Sarcasm in Fawlty Towers

What can we learn from sarcasm?

Fawlty towers

If you are learning English and your level is decent, I’d suggest you start looking at sarcasms as they are a way for communication for quite a few people in the UK. Some aren’t fans of it as it may be misunderstood, but quite a big chunk of British comedy uses sarcasms. It’s not a good idea to teach children through sarcasms as they might misinterpret  it altogether but for adolescents and adults, it is, in my opinion absolutely fine. Remember not to be sarcastic in your IELTS or any other English exam because it’s not the right place to do so ;). Overall, we can learn about the English culture and what people here enjoy watching though you have to remember that if someone is mean to you through sarcasm, you have to respond accordingly.



So today, I’d like to share one of my favourites, an episode from Fawlty Towers that has become known as “A room with a view”. To sum up, it’s an episode where there’s a whole lot of miscommunication is taking place between the main characters. In this particular scene, Mrs Richards wants to get a discount claiming that the room is not to her expectations. There are some references to the following places: 

  1. Torquay – a city by the sea in England
  2. Sydney Opera House – you know where it is
  3. The Hanging Gardens of Babylon – a place mentioned in the Bible.
Here’s the video:
 Here is the dialogue between Basil Fawlty, Mrs. Richards and Manuel. 

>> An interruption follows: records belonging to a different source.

Computed values

crystal  symmetry  method  remark  transverse sound velocity v_t of the polycrystalline aggregate [km s⁻¹]  Debye characteristic temperature from elastic data [K]
monoclinic La3ScAs4Te4  Pm, No. 6  MACE-MPA-0 (machine-learned potential)  -  2.180  239.4
monoclinic Ir3Rh5Sn4 intermetallic  Pm, No. 6  PBEsol  -  2.318  310.4
tetragonal K4Mg4As2BiSb  I4mm, No. 107  PET-OMat-S (machine-learned potential)  -  2.121  223.6
monoclinic ordered Cd0.25Hg0.25Mg0.5S0.25Se0.75  Cm, No. 8  PET-OMAD-S (machine-learned potential)  -  1.639  185.0
rhombohedral Co3Cu2 intermetallic  R-3m, No. 166  PBEsol  -  3.185  479.5
monoclinic ordered Hf0.25Zr1.75S  Cm, No. 8  PET-OMat-S (machine-learned potential)  -  2.753  336.3
orthorhombic ordered CaHf1.5Zr0.5Ir2  C222, No. 21  SevenNet-0 (machine-learned potential)  -  1.427  171.1
monoclinic ordered ZnS0.75Te0.125Se0.125  Pm, No. 6  SevenNet-0 (machine-learned potential)  -  2.335  279.6
orthorhombic ordered Cd0.8Zn0.2S  Imm2, No. 44  PBEsol  -  2.047  239.2
Cd2Hg8Se3STe6  Pm  Stillinger-Weber (force field)  -  1.499  159.3
monoclinic lanthanum copper oxide La3CuO6  P2/m, No. 10  PBEsol  -  2.874  392.9
orthorhombic ordered MoIn0.5Ga0.5O4  Imm2, No. 44  MACE-MPA-0 (machine-learned potential)  -  3.433  502.3
AgAl4InSe8  P-42m  PBEsol  -  1.961  223.5
monoclinic Sc6InGaAl4N12  Cm, No. 8  MACE-MPA-0 (machine-learned potential)  -  3.748  532.3
ScIn2N3  Immm  PBEsol  -  3.815  549.9
Rb2In2Se3S  Pm  SevenNet-l3i5 (machine-learned potential)  -  1.732  188.0
orthorhombic MnCuPt8Pd6 intermetallic  Cmmm, No. 65  PET-OMat-S (machine-learned potential)  -  1.899  257.8
tetragonal yttrium lutetium copper carbide Y3LuCu4C4  I-42m, No. 121  PET-OMat-S (machine-learned potential)  -  2.959  392.6
VMoNi8  P4/m  r²SCAN  -  3.219  482.0
CuAg5Al9  C2  EAM (force field)  doubtful: it relaxed to a cell whose proportions differ from the given one's by over 8%  2.397  316.4
orthorhombic vanadium ruthenium gallium silicide V4Ru8Ga3Si  Pmmm, No. 47  MACE-MPA-0 (machine-learned potential)  -  3.543  494.0
hexagonal Pb6Se5S  P-62m, No. 189  PBEsol  -  1.703  185.9
hexagonal Co4PdNi intermetallic  P-6m2, No. 187  PBEsol  -  3.319  492.3
monoclinic ordered LaAl0.25In0.75Se2  Cm, No. 8  PET-OMat-S (machine-learned potential)  -  2.205  244.7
First-principles data

crystal  symmetry  system  theory  remark  result
isolated neutral K–Zr atom pair  -  lowest state found, V(r)/(Z_1Z_2e²/4πε_0r)  scalar-relativistic r2SCAN  not checked against measurements; r2SCAN's free Zr atom has a configuration that isn't the lowest in CCSD(T)  screening function at an interatomic distance of 2.8 Å -6.71e-05
amorphous gallium zinc oxide with an atomic Ga:Zn ratio of 1:1  -  Zn atom (bonded to 3 O; to 4 O without the defect; 2.62 Å from the defect) at an O vacancy (charge +2; the missing O was bonded to 2 Ga and 2 Zn; nearest metals Ga at 2.5 Å, Zn at 2.6 Å, Zn at 3.0 Å, Ga at 3.1 Å and Zn at 3.1 Å)  HSE06 on r2SCAN geometries  such values missed their lab check; a learned potential made the glass  nuclear quadrupole coupling constant C_Q of ⁶⁷Zn 52.2 MHz
SiI3CH3(ads) on PtSi(011) (b < a < c setting) with outermost Si layer  -  -  detailed balance with unit sticking on rev-vdW-DF2  this method missed its lab check on binding energies  desorption rate constant at 200 °C, log10(k/s⁻¹) 10.7; desorption rate constant at 300 °C, log10(k/s⁻¹) 11.8; desorption rate constant at 400 °C, log10(k/s⁻¹) 12.5
bcc Mo(110) capped with a thin melt-quenched MoO3 layer  -  layer areal density 43 atoms/nm², average of 2 samples, 112 Å² in-plane cell  r²SCAN  a learned potential made the layer  mean adsorbate–surface bond length d(Mo–Mo) 3.08 angstrom; average interfacial Mo-O bond length (added atoms to substrate) 2.13 angstrom
zinc blende indium monoarsenide  #216  vanadium dopant on an In site  r2SCAN+rVV10  -  no. of unpaired e⁻ (charge 0) 2; V local moment for q = 0 (PAW sphere) 1.96 μ_B
an isolated pair of neutral N and Tc atoms  -  lowest electronic state found, relative to the separate atoms  scalar-relativistic Hartree-Fock  not checked against measurements  interaction potential at an internuclear distance of 1 Å 33.34 eV; interaction potential at an internuclear distance of 1.1 Å 17.89 eV; interaction potential at an internuclear distance of 1.2 Å 9.239 eV; interaction potential at an internuclear distance of 1.3 Å 4.543 eV; interaction potential at an internuclear distance of 1.4 Å 2.241 eV
Zn(C2H4)(C2H5) + H2O abstraction channel of the gas-phase Zn(C2H5)2 + OH reaction  -  -  CCSD(T)//ωB97X-D3(BJ)  -  ΔrH(298 K) -104.9 kJ/mol
Cu2O(100) with a bridging OH density of 5.6 nm⁻², as a model of the native oxide on Cu  -  reaction Hf(NMe2)4 → Hf(NMe2)3* + NMe2* (Hf(NMe2)4 = tetrakis(dimethylamido)hafnium) at a full inhibitor layer of 3-hexyne (bound by hexyne + H* → C6H11*; 2.8 per nm²), A = 1.43 nm² per cell  HSE06-D3(BJ)//r2SCAN+rVV10  not checked against measurements; a higher saddle may lie on the way; an unconfirmed saddle  transition-state energy relative to the separated reactants 2.34 eV; reaction barrier from the adsorbed state 2.94 eV
gaseous GeH2MeCl  -  name: chloro(methyl)germane  CCSD(T)//ωB97X-D3(BJ)  not checked against measurements  vertical IP 10.96 eV; adiabatic ionization energy 10.30 eV
Si4O5N2 on Si(001)  -  Si dangling bond (backed by three Si, a centre of the Pb family) near the interface, 0.9 Å into the Si from interface 1, total charge 0, reaction: Si-H + H′2 → Si-H′ + HH′  HSE06 + transition-state theory with a kT/h prefactor  one path at one site in one model; this method missed its lab check  log10 of the forward rate constant (s⁻¹) from the ZPE-corrected barrier at 125 °C -11.1; log10 of the forward rate constant (s⁻¹) from the ZPE-corrected barrier at 400 °C -1.1; zero-point-corrected log10 of the reverse reaction rate in s⁻¹ at 125 °C -10.1; zero-point-corrected log10 of the reverse reaction rate in s⁻¹ at 400 °C -0.5
La(iPrCp)3 adsorbed on bare Cu(111)  -  coverage 0.67 per nm², intact  rev-vdW-DF2  -  shortest C-Cu bond length between adsorbate and surface 2.39 angstrom
Mo adatom on Al-terminated A15 Mo3Al(210)  -  most stable bulk-truncated termination  GGA-PBEsol  the same calculation in r2SCAN missed its lab check on pure metals' adatoms; a lower path may exist; this ideal face wouldn't be stable in equilibrium  energy barrier to migration at right angles to [001] 2.59 eV; activation energy for diffusion perpendicular to [001] (formation + migration), stoichiometric crystal at 300 °C 3.02 eV
breaking of the W-O bond in a cluster model of WO3, WO2(OH)-OWO2OH, on reaction with HF2⁻ in the aqueous phase  -  3 added explicit waters, c(etchant) = 1 mol/L, via initial addition of the new group to the metal  ωB97M-V/SMD//B3LYP-D4  this method missed its lab check; includes the metal's uptake of water; the metal may hold too few waters; forms with a further bridge, which can be much lower, were left out  Eel(product complex) − Eel(separated reactants) -123.2 kJ/mol
(Zn, Ta) co-doped SrTiO3 perovskite (1 Zn and 2 Ta on Ti sites per 8 f.u.)  -  most stable configuration found, fully relaxed, P1 symmetry, pseudocubic a ≤ b ≤ c  GGA-PBEsol  not checked against measurements; the cell is polar, so this may be a frozen ferroelectric's response; omits the quantum motion that keeps real SrTiO3 non-polar; includes local shifts around the defects  P_ionic from formal oxidation states 10.0 μC cm⁻²
the gas-phase dissociative ionization e⁻ + AcOH → CH2C(O)OH⁺ (rearranged) + H + 2 e⁻  -  parent molecule: acetic acid  PBE0-D3(BJ)//ωB97X-D3(BJ)  -  0 K thermochemical limit for the reaction 12.40 eV
interstitial H near the interface of nitrided SiO2 on the polar faces of 4H-SiC  -  3.5 Å into the amorphous SiO2 from interface 1, the Si face, (0001), of 4H-SiC against nitrided SiO2, bonded to 1 C at charge +1, bonded to 1 Si at charge -1, Fermi level at the VBM of 4H-SiC, against H2 molecules  HSE  one site in one model; not checked against measurements  E_form(q = 0) 2.31 eV
zircon-type ZrSiO4  -  V_{O}-V_{Si} pair, charge -2, atom: O with 2 Zr at 1.92 to 2.02 Å, 1.7 Å from the defect  HSE06 ΔSCF on r2SCAN geometries  such values missed their lab check  O 1s BE shift vs. pristine crystal -2.89 eV
gas-phase protolysis Ni(CH2CHCH2)Cp + N2H4 → Ni(NH2NH)Cp + CH3CHCH2  -  -  PBE0-D3(BJ)//ωB97X-D3(BJ)  the same calculation in ωB97M-V missed its lab check on activation energies  298 K activation enthalpy for the singlet channel measured from the separated-reactant asymptote 58.0 kJ/mol
α-quartz SiO2(10-10) with 7.6 vicinal silanols per nm²  -  etch step (*O)3Si(OH) + HF(g) → (*O)3SiF + H2O(g) (HF replacing OH), 1.31 nm² cell  rev-vdW-DF2//r2SCAN+rVV10  r2SCAN+rVV10 missed its lab check on barriers  activation energy Ea with respect to the adsorbed reactant state 1.19 eV; transition-state energy relative to the separated reactants 0.56 eV; ΔE‡_rev (adsorbed products → TS) 1.25 eV
amorphous InGaZnO4 with a low mass density of 5.24 g cm⁻³  -  Zn atom (with a share of the trapped electrons; neighbours O at 1.92, 1.94 and 2.02 Å; nearest metal In at 2.64 Å; 1.94 Å from the defect) at an O vacancy holding one H (charge -1; as H on metal; the missing O was bonded to 1 In, 1 Ga and 1 Zn; nearest metals In at 1.5 Å, Ga at 1.7 Å, Zn at 1.9 Å, Zn at 3.4 Å and Zn at 3.4 Å)  r²SCAN  such values missed their lab check; a learned potential made the glass; metals trap two of the electrons, and in HSE06 such forms are almost never as stable as charge +1  nuclear quadrupole coupling constant C_Q of ⁶⁷Zn 15.7 MHz; quadrupole asymmetry parameter η 0.72
non-crystalline In–Ga–Zn oxide with [In]:[Ga]:[Zn] = 1:3:2  -  Ga atom (neighbours O at 1.80, 1.90 and 1.92 Å; nearest metal In at 3.03 Å; 2.33 Å from the defect) with the most spin in its sphere at an O vacancy holding one H (charge 0; as H on metal; the missing O was bonded to 1 In and 3 Ga; nearest metals Ga at 1.7 Å, In at 2.2 Å, Ga at 2.3 Å, Ga at 2.4 Å and Ga at 3.0 Å)  LAK on r2SCAN geometries  a learned potential made the glass; this form is never the stable one in HSE06  spin-up minus spin-down s-electron count in the atomic PAW sphere 0.083 electrons; p-orbital spin population in the atom's PAW sphere 0.097 electrons; d component of the site-projected spin magnetisation (PAW sphere) 0.008 electrons
CH3C(O)CHCCHCH adsorbed on the Ir (111) facet  -  -  r2SCAN+rVV10//rev-vdW-DF2  the same calculation in rev-vdW-DF2 missed its lab check  formation energy taking CH4(g), H2O(g) and H2(g) as reference states 5.41 eV
the gas-phase reaction Ti(NHMe)(NMe2)3 → TiH(NMe2)3 + HN=CH2  -  -  CCSD(T)//PBE0-D3(BJ)  not checked against measurements  enthalpy of activation at 298 K (one step) 199.4 kJ/mol
OH on O-precovered Mo(110) (half monolayer, threefold hollows, 2×1 periodicity)  -  0.89 intact molecules per nm²  RPBE  not checked against measurements  adsorption energy (negative if bound) -3.58 eV
cleavage of chlorine from surface-bound SiCl2F2, with SiClF2 and Cl both staying adsorbed, on CoSi2(111) terminated by silicon  -  -  RPBE//rev-vdW-DF2  -  transition-state energy referenced to the vapor-phase reactant 1.48 eV
monoclinic gallium sesquioxide  -  vacancy-assisted diffusion of substitutional Mg on Ga sites, path: the lowest for long-range travel along one line, charge -4  r²SCAN  the pair may not be bound; a rival form or path lies close; not checked against measurements  migration energy Em at ΔV/V0 = -1.5% (hydrostatic) 1.948 eV; migration energy Em at ΔV/V0 = +1.5% (hydrostatic) 2.056 eV; diffusion barrier at +2% equibiaxial strain in the (001) plane 2.079 eV; diffusion barrier under uniaxial [100] loading, strain -1% 1.908 eV; diffusion barrier under uniaxial [100] loading, strain +1% 2.096 eV
reaction Ru(dmbd)(CO)3(g) + 17/2 O2(g) → Ru(s) + 6 CO2(g) + 3 CO(g) + 5 H2O(g)  -  dmbd: 2,3-dimethylbutadiene  RPBE//rev-vdW-DF2  this method missed its lab check, putting depositions too far uphill  ΔE_rxn (electronic) -32.06 eV; ΔG at 200 °C with each gas at 1 bar -34.90 eV; ΔG at 300 °C with each gas at 1 bar -35.50 eV; ΔG at 400 °C with each gas at 1 bar -36.09 eV
initially bare RuAl(110), after adsorbing 1.0 H per nm²  -  removal of one surface atom as Ru(g), 1.00 nm² cell  RPBE//r2SCAN+rVV10  not checked against measurements; an upper bound; r2SCAN+rVV10's magnetism here may be an artefact  lowest removal energy found among the sites, with any ligands supplied by the surface 6.57 eV
H/Si(110) (H-capped everywhere but the reacting site)  -  band of the bend of SiH bonded to two Cl and Ge (the lower in wavenumber of 2 such; one mode per cell) at the reacting site after the step SiH2Cl2(g) → SiHCl2* + H* (at two bonded surface atoms (bare Ge and bare Ge)), in-plane cell area of 1.3 nm²  GGA-PBEsol  the product may have lower forms  harmonic vibrational frequency 699 cm⁻¹
monoclinic hafnium(IV) oxide  #14  point defect Mn_{Hf}, total spin moment of 4 μB in the -1 charge state and 5 μB in the -2 charge state  HISS + one-dimensional multiphonon theory with HSE06 coupling  such values missed their lab check badly, and real capture can be far faster  direct multiphonon electron capture cross-section at 300 K, charge state -1 7.1e-22 cm²
non-crystalline In–Ga–Zn oxide with [In]:[Ga]:[Zn] = 2:2:1  -  O atom (bonded to 2 Ga and 2 Zn at 1.92 to 2.13 Å), sample 6, generated by quenching, no defect introduced  LAK on r2SCAN geometries  such values missed their lab check; a learned potential made the glass  electric quadrupole coupling constant C_Q of the O-17 nucleus -3.16 MHz
amorphous Si3N4 with surface densities of 4.3 NH2 and 4.3 NH per nm²  -  methoxo(methyl)bis(methylcyclopentadienyl)hafnium adsorbed on a full inhibitor layer of butanal (bound by butanal → C4H8O*; 0.9 per nm²), A = 1.16 nm² per cell  HSE06-D3(BJ)//r2SCAN+rVV10  not checked against measurements; one patch of a glass that a learned potential made; the slab has a lower form  molecular ΔE_ads (negative for binding) -1.21 eV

Basil: Good morning Madam. Can I help you?
Mrs Richards: Are you the manager?
Basil: I am the owner, Madam.
Mrs Richards: What?
Basil: I am the owner.
Mrs Richards: I want to speak to the manager.
Basil: I am the manager too.
Mrs Richards: What?
Basil: I am the manager as well.
Manuel: Mana(h)er, him mana(h)er!
Basil: Shut up!
Mrs Richards: Oh…! You’re What!
Basil: …. I’m the manager.
Mrs Richards: What?
Basil: I am the manager.
Mrs Richards: Yes, I know, you’ve just told me. What’s the matter with you? Now listen to me! I’ve booked a room with a bath. When I book a room with a bath, I expect to get a bath.
Basil: You’ve got a bath.
Mrs Richards: I’m not paying seven pounds twenty pence per night plus VAT for a room without a bath.
Basil: There is your bath.
Mrs Richards: You call that a bath? It’s not big enough to drown a mouse. It’s disgraceful.
Basil: (muttering) I wish you were a mouse, I’d show you.
Mrs Richards: And another thing! I asked for a room with a view.
Basil: (to himself) Deaf, mad and blind. This is the view as far as I can remember, madam. Yes, this is it.
Mrs Richards: When I pay for a view, I expect something more interesting than that.
Basil: That is Torquay, Madam.
Mrs Richards: Well, it’s not good enough.
Basil: Well … may I ask what you were hoping to see out of a Torquay hotel bedroom window? Sydney Opera House perhaps? The Hanging Gardens of Babylon? Herds of wildebeeste sweeping majestically … ?
Mrs Richards: Don’t be silly. I expect to be able to see the sea.
Basil: You can see the sea. It’s over there between the land and the sky.
Mrs Richards: I’d need a telescope to see that.
Basil Fawlty: Well, perhaps you should consider moving to a hotel closer to the sea. Or preferably in it.
Mrs Richards: Now listen to me! I’m not satisfied, but I have decided to stay here. However, I shall expect a reduction.
Basil: Why? Because Krakatoa’s not erupting at the moment?
Mrs Richards: Because the room is cold, the bath is too small, the view is invisible and the radio doesn’t work.
Basil: No, the radio works. You don’t.
Mrs Richards: What?
Basil: I’ll see if I can fix it, you scabby old bat.
[He turns the radio on to the limit.] Basil: I think we got something then!
Mrs Richards: What!
Basil: I think we got something then!
Mrs Richards: What are you doing?
Manuel: Qué?
Basil: Madam, ….. don’t think me rude, but may I ask …. do you by chance have a hearing aid?
Mrs Richards: A what?
Basil: A hearing aid!!!
Mrs Richards: Yes, I do have a hearing aid.
Basil: Would you like me to get it mended?
Mrs Richards: Mended? It’s working perfectly all right.
Basil: No, it isn’t.
Mrs Richards: I haven’t got it turned on at the moment.
Basil: Why not?
Mrs Richards: The battery runs down. Now what sort of reduction are you going to give me on this room?
Basil: (whispering) sixty per cent if you turn that on.
Mrs Richards: What?
Basil: My wife handles all such matters, I’m sure she will be delighted to discuss it with you.
Mrs Richards: I shall speak to her after lunch.
Basil: You heard that all right, didn’t you.
Mrs Richards: What?
Basil: Thank you so much. Lunch will be served at half past twelve. Manuel Manuel!